5. Experimental Evaluation and Benchmark Performance

MoE-GS is validated on standard dynamic scene datasets (N3V, Technicolor), demonstrating consistent improvements over individual expert models and previous state-of-the-art 3DGS frameworks. Quantitative metrics include PSNR, SSIM, and LPIPS:

On N3V, MoE-GS configurations (2/3/4 experts) achieve higher PSNR than STG, Ex4DGS, and 4DGaussians baselines.
On Technicolor, 3-expert MoE-GS ranks highest in PSNR, SSIM, and LPIPS across multiple scenes.
Efficiency optimizations (single-pass rendering, pruning) improve FPS and memory usage while preserving or increasing visual fidelity.
Qualitative results show sharper reconstructions and robust temporal consistency, attributed to adaptive expert blending via the volume-aware pixel router.

6. Conceptual Links to Broader Research and Future Directions

MoE-GS draws on and extends previous mixture-of-experts work in implicit neural representations (Ben-Shabat et al., 2024), uncertainty-aware motion enhancement (Guo et al., 2024), explicit static/dynamic separation and interpolation strategies (Lee et al., 2024), and hybrid expert routing/gating mechanisms. The router’s volumetric-to-pixel mapping is distinct from prior per-Gaussian or per-pixel gating.

A plausible implication is that gating strategies incorporating optical flow cues, region complexity, or frequency analysis (Guo et al., 2024, Zhou et al., 7 Aug 2025) could further refine MoE expert specialization.
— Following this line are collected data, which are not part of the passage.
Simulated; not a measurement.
{"formula": "AgAu2F12", "space_group": "P-1", "property": "refractive index and optical absorption", "method": {"name": "r²SCAN+rVV10 by independent particles, moved to HSE06's gap, without excitons, local fields, phonons or spin–orbit coupling", "program": "dft", "known_error": "We have no test on magnets, and in our tests on 54 other crystals with direct gaps over 1.2 eV, it missed the refractive index measured below the gap by 3% on average."}, "notes": ["The onsets share the error of HSE06's gap. We have no test on such magnets, and in our tests on 44 magnetic insulators of 3d metals HSE06 missed the measured gap by 0.7 eV on average.", "The remaining notes are on the crystal's structure and ground state.", "Without a U, the gap in r²SCAN+rVV10 of a compound with moments on an open d shell can be several times too narrow.", "r²SCAN+rVV10 can choose the wrong magnetic order, or give one to a crystal that really has none."], "caution": "Some of these results are doubtful; see the notes after them.", "structure": {"cell": {"a": 5.028, "b": 5.385, "c": 8.363, "alpha": 75.94, "beta": 90.12, "gamma": 68.28}, "sites": [["Ag", "1a", 0, 0, 0], ["Au", "2i", 0.2489, 0.5201, 0.742], ["F", "2i", 0.1484, 0.2532, 0.2817], ["F", "2i", 0.1872, 0.2826, 0.6279], ["F", "2i", 0.2078, 0.2806, 0.9515], ["F", "2i", 0.2981, 0.7523, 0.5477], ["F", "2i", 0.317, 0.755, 0.8698], ["F", "2i", 0.3465, 0.7084, 0.2247]], "relaxed_in": "r²SCAN+rVV10", "starting_structure": "a guess, made by putting other elements into another crystal's structure, and relaxing or resizing it with learned potentials"}, "values": {"refractive_index_at_long_wavelengths": 1.94, "electronic_permittivity": 3.77, "refractive_index_at_589_nm": 2.07, "refractive_index_at_589_nm_by_polarisation": {"at 44° from a": 1.98, "at 53° from c": 2.09, "at 41° from b": 2.14}, "birefringence_at_long_wavelengths": 0.101, "birefringence_at_589_nm": 0.165, "abbe_number": null, "onset_of_direct_absorption_at_1_per_μm_eV": 2.46, "onset_above_band_gap_eV": 0.02, "onset_of_direct_absorption_at_10_per_μm_eV": 2.84, "direct_absorption_at_589_nm_per_μm": 0, "efficiency_of_an_ideal_solar_cell_0.5_μm_thick_by_direct_absorption_percent": 11.8}, "ground_state": {"method": "r²SCAN+rVV10", "program": "dft", "energy_above_hull_meV_per_atom": 0, "magnetic_order": "antiferromagnetic", "kind_of_order_is_decided_in_this_method": false}, "notes_on_the_results": {"notes": ["Every transition is moved up by 1.74 eV, which makes the least direct gap 2.46 eV, as in HSE06. The band gap in HSE06 is 2.44 eV, and without phonons nothing is absorbed between the two.", "The transition across r²SCAN+rVV10's least direct gap is forbidden or nearly so: its Kane energy 2|p|²/m is under 0.01 eV. No transition at that point up to 3.0 eV higher has a mean Kane energy of 1 eV.", "Some polarisation reaches 1 per μm at 2.46 eV, and at 2.70 eV all of them do, a spread of 0.24 eV. The first polarisation lies at 45° from c and the last at 31° from c, 69° apart. In between, the strongest absorption falls back to 1.1 per μm, at 2.62 eV.", "Up to 9 eV, the mean ε₂, smoothed, has peaks of 1.6 at 3.0 eV, 3.1 at 4.3 eV, 3.8 at 6.2 eV and 6.2 at 7.5 eV.", "The mean index rises by 0.0954 from 656 to 486 nm, for an Abbe number of 11.2, which doesn't count, since the crystal absorbs at or near those wavelengths.", "Sunlight (AM1.5G) offers 7.0 mA/cm² above the band gap of 2.44 eV, of which a film 500 nm thick on a mirror, with no reflection at its front, absorbs 6.0. With only the radiative loss of a perfect absorber with that gap, a film's efficiency would be 11.8%. That is as uncertain as the absorption near the edge.", "The shift exceeds the gap that it corrects, so the strength of the absorption near the edge is uncertain. Where that absorption is strong, the index is uncertain too, even at long wavelengths. In a magnet one shift for all transitions is crude, and those within an ion's own shell, which colour many such crystals, are missing. Local fields would lower the index and the absorption most for light polarised perpendicular to its layers. In our tests on four layered semiconductors, that index less the one within the layers was 0.2 to 0.6 too high, so a large birefringence may be half the real one, and a small one many times too small or of the wrong sign. If p, d or f levels of Au form a band edge, spin–orbit coupling mixes them, which can brighten a weak or forbidden transition, though not one that parity forbids, and can shrink the spread between polarisations.", "The remaining notes are on the crystal's structure and ground state.", "The magnetic order is undecided, since the lowest states are too close to rank with confidence.", "The gap depends on the order: in r²SCAN+rVV10 and on the same k-points, another state, with a net moment of 1.0 μB per formula unit, has a gap that is 0.06 eV narrower."]}, "run_times": {"this_property": ["HSE06 single point with band energies (30 atoms, 24 k-points, bands at 7 k-points, spin-polarised): 2.2 min on 16 vCPUs (AMD EPYC).", "r²SCAN+rVV10 single point with independent-particle optics, 2 runs (30 atoms, 112 k-points, spin-polarised): 94 s (1 k-point for the optics, 39 empty bands) and 29 min (88 empty bands) on 16 vCPUs (AMD EPYC).", "Together these used 8.7 vCPU-hours."]}}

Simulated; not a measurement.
{"formula": "Au3Sn2Si", "space_group": "C2/c", "property": "optical response and colour of a metal", "method": {"name": "r²SCAN", "program": "dft", "known_error": "In our tests on 21 metals, its reflectance near 633 nm missed the measured one by 4 percentage points in the median, but by 19 to 28 in copper, TiN and AuAl₂, and in an earlier test by 38 in VN."}, "notes": ["The spectrum is that of independent particles, without local fields or spin–orbit coupling. The free electrons' damping isn't calculated, but taken as 0.1 eV. The transitions between bands are smeared by 0.1 eV, and their lifetimes, which would smooth peaks and dips, are left out.", "A reflectance is a flat surface's at normal incidence, and the colour is that of its mirror reflection in daylight. They and ε are means over polarisations. The film is free-standing and has that mean ε, and the sunlight is AM1.5G. The sphere is far smaller than the wavelength, and a value for a range is a mean over photon energy. The dip is the lowest clear local minimum from 390 to 750 nm, and its place is only rough.", "r²SCAN puts the filled d bands of Au too high, so any transitions from them begin too low, in a true metal by some tenths of an eV.", "The lowest plasmon is taken as the first energy at which ε₁ rises through zero with an ε₂ under 2, or under 5 if that zero is sharp. The strongest peak of energy loss can lie far higher. Over 8 eV ε₁ often grazes zero, so the plasmon can be many eV wide, and another zero could have counted. Its energy hasn't been tested against measurement."], "structure": {"cell": {"a": 10.906, "b": 8.777, "c": 6.542, "beta": 118.98}, "sites": [["Au", "4e", 0, 0.1775, 0.25], ["Au", "8f", 0.1391, 0.3523, 0.0494], ["Sn", "8f", 0.1707, 0.0367, 0.0832], ["Si", "4e", 0, 0.4567, 0.25]], "relaxed_in": "r²SCAN", "starting_structure": "a calculated one from the Alexandria database"}, "values": {"unscreened_plasma_energy_of_free_electrons_eV": 4.63, "least_unscreened_plasma_energy_over_polarisations_eV": 4.08, "polarisation_of_plasmon_and_onset": "in the direction in which the crystal conducts best", "lowest_plasmon_eV": 11.79, "interband_onset_eV": null, "reflectance_percent": {"450 nm": 57, "550 nm": 62, "633 nm": 64, "650 nm": 64}, "permittivity_at_633_nm": {"ε1": -9.7, "ε2": 25}, "dip_in_reflectance": {"wavelength_nm": 400, "reflectance_percent": 53}, "interband_ε2": {"0.5 eV": 75, "0.75 eV": 40, "1 eV": 31, "1.25 eV": 30, "1.5 eV": 34, "2 eV": 24, "3 eV": 11, "5 eV": 5.2}, "plasmonic_quality_−ε1/ε2_at_633_nm": 0.39, "colour_CIELAB": {"L*": 83, "a*": -1, "b*": 5, "C*": 5}, "sunlight_absorbed_by_an_opaque_piece_percent": 35, "daylight_through_a_10_nm_film_percent": 20, "width_of_hyperbolic_range_eV": 0.0, "absorption_of_a_small_sphere_in_water_um2_per_um3": {"400 to 700 nm": 16, "700 to 1350 nm": 4.7}, "mean_interband_ε2_from_800_to_2500_nm": 38}, "ground_state": {"method": "r²SCAN", "program": "dft", "energy_above_hull_meV_per_atom": 84, "magnetic_order": "none"}, "notes_on_the_results": {"notes": ["The free electrons' plasma energy is 4.63 eV (5.0 along c, 4.8 perpendicular to the bc plane and 4.1 along b). The plasmon is given for light polarised in the direction in which the crystal conducts best. With the transitions between bands, the lowest plasmon lies at 11.79 eV, where that polarisation's ε₁ rises through zero and ε₂, with the free electrons' part, is 1.3.", "For light polarised in the direction in which the crystal conducts best, the ε₂ of the transitions between bands is already over 1 at 0.3 eV, the lowest energy that is looked at, so no onset is given. A clear window, in which it stays under 1 just above the plasmon, is looked for only where the plasmon lies under 5 eV.", "At 633 nm, by axis, ε is −20 + 36i at 24° from a, −5.6 + 14i at 53° from c and −3.0 + 25i along b. Depending on the polarisation, the reflectance runs from 57 to 74%, a contrast of 16 points by the unrounded values.", "The absorption of a small sphere of it in water has no strong, clear peak between 0.5 and 5 eV, but rises to 104 μm² per μm³ by 5 eV. The sphere's plasmon needs ε₁ near −3.5 and a small ε₂.", "From 0.97 eV to 1.70 eV, ε₁ is negative for one polarisation and positive for another, and that is the widest of several such stretches. But to count as hyperbolic it has to be larger in size than ε₂ in both, and no such range is 0.05 eV wide. Within that stretch it comes nearest at 1.36 eV, where ε is −12 + 17i at 59° from a and 8.1 + 29i along b."]}, "run_times": {"this_property": ["r²SCAN single point with independent-particle optics (12 atoms, 252 k-points, 168 bands, k·p interpolation between the k-points): 82 s on 16 vCPUs (Intel Xeon)."]}}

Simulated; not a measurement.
{"formula": "Cs2CrO4", "space_group": "Pnma", "property": "a structure, formation energy and energy above competing phases from up to four learned potentials", "method": {"name": "a look by learned potentials, starting from the crystal as relaxed in r²SCAN", "program": "UPET 0.3.1; MACE 0.3.16; ASE 3.30", "run_in": "the learned potential PET-OMATPES", "as_run": ["Learned potentials relaxed the crystal again, with its symmetry kept, so the structure and all values here come from their relaxations and not from DFT's. They give no moments and no gap. This is PET-OMATPES's structure."], "in_general": "Up to four learned potentials, and not DFT, relax the crystal, its elements and its likeliest competing phases: PET-MAD 1.6 and PET-OMATPES, which learned r²SCAN, and PET-OMat and MACE-MPA-0, which learned PBE. The first that suits it gives the values. None has dispersion or tells magnetic orders apart. For nine in ten dense, nonmagnetic crystals, volume was within 1% of r²SCAN's, and energy above competing phases within 25 meV per atom. ASE relaxes each structure, and our own scripts compare their energies. A gas is taken as a solid, with a fixed correction to r²SCAN's gas in the potentials that learned that functional.", "caveats": ["In our tests against r²SCAN, PET-OMATPES's formation energies were typically 0.2 eV too low for each Cr (with a scatter of 0.15)."]}, "notes": ["potential | learned from | space group | volume (Å³ per atom) | formation energy (eV per atom) | height above the lowest mixture (meV per atom) | height above the formula's lowest other listed structure (meV per atom)", "In our tests against r²SCAN, PET-OMATPES's formation energies were typically 0.2 eV too low for each Cr (with a scatter of 0.15).", "Fixed settings of the potentials' relaxations of a crystal and its competing phases, unless a run says otherwise: BFGS moves the atoms and the cell together, in steps of up to 0.15 Å, until the forces are under 0.003 eV/Å or ten energies in a row lie within 0.04 meV per atom. It stops after 300 steps, or fewer in a cell of over 20 atoms, and has then settled only if its energy moved by under 2 meV per atom in the last fifth of those steps."], "caution": "Some of these results are doubtful; see the notes after them.", "structure": {"cell": {"a": 8.452, "b": 6.295, "c": 11.216}, "sites": [["Cs", "4c", 0.0153, 0.25, 0.1949], ["Cs", "4c", 0.3315, 0.25, 0.9101], ["Cr", "4c", 0.2647, 0.25, 0.5799], ["O", "4c", 0.208, 0.25, 0.4393], ["O", "4c", 0.4583, 0.25, 0.5876], ["O", "8d", 0.1948, 0.0361, 0.6455]], "relaxed_in": "r²SCAN", "starting_structure": "a measured one from the Crystallography Open Database"}, "values": {"volume_in_a_learned_potential_at_its_own_relaxed_structure_in_Å³_per_atom": 21.27, "formation_energy_in_a_learned_potential_at_its_own_relaxed_structures_in_eV_per_atom": -2.172, "energy_above_competing_phases_in_a_learned_potential_at_its_own_relaxed_structures_in_meV_per_atom": -194}, "notes_on_the_results": {"notes": ["Learned potentials relaxed the crystal again, with its symmetry kept, so the structure and all values here come from their relaxations and not from DFT's. They give no moments and no gap. This is PET-OMATPES's structure.", "Relaxed Cs₂CrO₄: space group Pnma, 28 atoms in the primitive cell, 21.27 Å³ per atom, 4.26 g/cm³", "{\"group\": \"Pnma\", \"cell\": {\"a\": 8.422, \"b\": 6.303, \"c\": 11.218}, \"sites\": [[\"Cs\", \"4c\", 0.0164, 0.25, 0.1953], [\"Cs\", \"4c\", 0.3295, 0.25, 0.9073], [\"Cr\", \"4c\", 0.2627, 0.25, 0.5794], [\"O\", \"4c\", 0.2059, 0.25, 0.4383], [\"O\", \"4c\", 0.4579, 0.25, 0.588], [\"O\", \"8d\", 0.1919, 0.0357, 0.6453]]}", "Neighbours: Cs1 has 9 O at 3.01 to 3.38 Å. Cs2 has 11 O at 3.13 to 3.74 Å and 4 Cr (1 at 3.65, 1 at 3.72 and 2 at 3.78 Å) [2 more O at 4.46 Å]. Cr has 4 O at 1.65 Å [CrO₄ tetrahedron]. O1 has 1 Cr at 1.65 Å and 5 Cs (4 at 3.01 to 3.18 and 1 at 3.61 Å). O2 has 1 Cr at 1.65 Å and 5 Cs at 3.13 to 3.74 Å. O3 has 1 Cr at 1.65 Å and 5 Cs at 3.09 to 3.44 Å.", "PET-OMATPES | r²SCAN | Pnma | 21.27 | −2.172 | −194 | −37", "PET-OMat | PBE | Pnma | 22.56 | not given | not given | −20", "MACE-MPA-0 | PBE | Pnma | 22.74 | not given | not given | −24", "Each potential's energies are on its own scale. It relaxed the elements too, and the listed phases that were likeliest to compete: 8 compounds of other formulas and one other structure of this formula. In PET-OMATPES the energy above these competing phases is −194 meV per atom, which is the height above the mixture.", "PET-MAD is left out, since it learned from calculations without spin. PET-OMat and MACE-MPA-0 learned the oxides and fluorides of Cr with a Hubbard U and the metal without, so those energies can't be compared. Given the above, the following numbers count as no result, and can be far off. PET-MAD gave a volume of 21.13 Å³ per atom, a formation energy of −2.213 eV per atom, a height of −239 meV per atom above the lowest mixture and a height of −38 meV per atom above the formula's lowest other listed structure. PET-OMat gave a formation energy of −1.412 eV per atom and a height of −166 meV per atom above the lowest mixture. MACE-MPA-0 gave a formation energy of −1.342 eV per atom and a height of −161 meV per atom above the lowest mixture.", "In PET-OMATPES, the lowest mixture is 49% Cs₃CrO₄ (structure by analogy, space group Pnma), 45% Cs₂Cr₂O₇ (structure by analogy, space group C2/c) and 6% CsO₂ (from our own calculations, space group C2/c, relaxed from P-1), by atoms. In PET-OMat and MACE-MPA-0, it is 49% Cs₃CrO₄ (structure by analogy, space group Pnma), 45% Cs₂Cr₂O₇ (structure by analogy, space group C2/c) and 6% CsO₂ (from the Materials Project, space group I4/mmm), by atoms. In PET-MAD, it is 49% Cs₃CrO₄ (structure by analogy, space group Pnma), 45% Cs₂Cr₂O₇ (structure by analogy, space group C2/c) and 6% CsO₂ (from the Materials Project, space group Cmmm), by atoms. In each potential, the formula's lowest other listed structure is Cs₂CrO₄ (structure by analogy, space group Cmcm).", "Relaxing the crystal took 22 steps in PET-OMATPES (from PET-OMat's result), 21 steps in PET-OMat and 30 steps in MACE-MPA-0."]}, "run_times": {"this_calculation": ["The learned potentials MACE-MPA-0, PET-MAD, PET-OMat and PET-OMATPES, relaxation in each, 15 runs: from 17 s (4 atoms) to 89 s (22 atoms) on 4 vCPUs, summing to 12 min."]}}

Ongoing research may address challenges of expert transition smoothness, routing stability, and extension to higher-dimensional dynamics.

The modular framework is extensible—new expert models can be added or trained in parallel, and advanced gating functions could leverage learned, scene-dependent features. The distillation strategy presents a pathway to real-time, resource-constrained deployment with MoE-quality reconstructions.

7. Objective Assessment and Open Questions

MoE-GS represents the first mixture-of-experts formulation optimized for dynamic Gaussian splatting. The adaptive expert blending and routing provide robustness to scene and temporal variations previously unattainable with single-expert 3DGS models. Increased model capacity and reduced FPS are inherent limitations of the MoE design, but efficiency strategies and distillation mitigate these concerns.

Open questions include optimizing the router for minimal expert boundary artifacts, scaling to larger expert ensembles with hierarchical gating, and rigorous exploration of the trade-off between routing complexity and reconstruction gain. The generalizability of MoE-GS to extreme dynamic scenes, occluded geometry, or sparse data remains an active research direction.